Let's face it, a lot of folks have a real fear of a blank white piece of Bristol board. Too many erasures, or the wrong layout and you end up wasting what is comparatively and expensive piece of drawing media compared to a piece of paper-but you can't use paper because it simply doesn't hold up to high detai penciling and especially not to inking. Well if you are penciling or inking on your own project I have an easy solution. I started using card stock from the office supply store which has the same weight as bristol board and a nice plate smooth surface. It isn't bristol, but it holds up to penciling and ink well, and even to marker. I've only found it in letter size which means you can pencil manga pages with no problem on it, or if you work in that size for your comics, but I normally use a3 boards which are quite a bit bigger. What I do is separate my panels onto different sheets and then re composite the inked panels in photoshop(you can use any basic image editing program to do this)Sometimes this results in a really fresh and vibrant page and I've found that doing it simply for a change of pace in how I normally work, is sometimes a really good thing, plus 150-200 sheets of this card stock runs about 5 bucks so you can afford to use it like cheap copy paper with no worries about messing a piece up. Plus if you mess a panel up you don't have to trash a page of mess with cutting and pasting cutout panel together.
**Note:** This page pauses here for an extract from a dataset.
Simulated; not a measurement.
{"formula": "YSc2In", "space_group": "I-4m2", "property": "plasma frequency and Fermi velocity", "method": {"name": "r²SCAN", "program": "The DFT code and BoltzTraP2 26.3.1", "known_error": "In our tests on 28 metals, its plasma frequencies missed the measured ones by 13% in the median and were mostly too high, most of all in the magnets Fe and FeSn, at 1.7 and 2.6 times the measured."}, "notes": ["BoltzTraP2 interpolated the bands from 1221 irreducible k-points. The sums over the Fermi surface are at 300 K, without spin–orbit coupling. The plasma frequency is Drude's, unscreened. All electrons are taken to have one mean free path λ, which isn't calculated. Correlations that make electrons heavier are left out.", "These are the figures of the magnetic order that is given, and can change much with that order.", "The remaining notes are on the crystal's structure and ground state.", "r²SCAN can give a metal moments that are too large, or that the real one lacks, and can choose the wrong order."], "structure": {"cell": {"a": 4.624, "c": 9.42}, "sites": [["Y", "2a", 0, 0, 0], ["Sc", "2b", 0, 0, 0.5], ["Sc", "2c", 0, 0.5, 0.25], ["In", "2d", 0, 0.5, 0.75]], "relaxed_in": "r²SCAN", "starting_structure": "a calculated one from the Alexandria database"}, "values": {"plasma_frequency_eV": 2.05, "rms_fermi_velocity_1e5_m_per_s": 2.99, "resistivity_times_mean_free_path_1e-16_ohm_m2": 37.3, "lowest_plasma_frequency_eV": 1.9, "highest_plasma_frequency_eV": 2.33, "resistivity_times_mean_free_path_along_best_axis_1e-16_ohm_m2": 29.9, "resistivity_times_mean_free_path_along_worst_axis_1e-16_ohm_m2": 42.6, "spin_polarisation_of_current_percent": -4}, "ground_state": {"method": "r²SCAN", "program": "dft", "energy_above_hull_meV_per_atom": 79, "magnetic_order": "ferromagnetic"}, "notes_on_the_results": {"notes": ["The plasma frequency is 1.90 eV in the ab plane and 2.33 along c, with a root mean square of 2.05.", "The resistivity times λ is 42.6 × 10⁻¹⁶ Ω m² in the ab plane and 29.9 along c, with a harmonic mean of 37.3.", "The mean plasma frequency is 1.42 eV for the majority spin and 1.48 eV for the minority spin, which add in squares. In these sums the two spins have 0.31 and 0.15 states per eV and atom, with root-mean-square velocities of 2.51 and 3.80 × 10⁵ m/s. With one relaxation time, the current's spin polarisation is 4%, in favour of the minority spin."]}, "run_times": {"this_property": ["r²SCAN single point with band energies, 7 runs (4 atoms, 2,304 k-points, spin-polarised): from 21 s (bands at 84 k-points) to 52 s (bands at 1,221 k-points) on 16 vCPUs (Intel Xeon), summing to 4.0 min.", "BoltzTraP2, band interpolation and Boltzmann transport, 4 runs (4 atoms, 8 bands): from 6 s (84 irreducible k-points) to 15 s (1,221 irreducible k-points) on 4 vCPUs (AMD EPYC), summing to 36 s.", "Together these used 67 vCPU-minutes."]}}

I use messed up chunks to roll tortillons, make paper airplanes, origami, or let my daughter have them for coloring pages! It is available at walmart, staples, office depot, etc. Easy to get and guilt free cheap to use. As I said for self publishing or personal work it's great, if are working for a publisher then you have to of course use their required boards and deal with the heavy anxiety of big blank pages with blue lines, but more about how to deal with that later. All the best!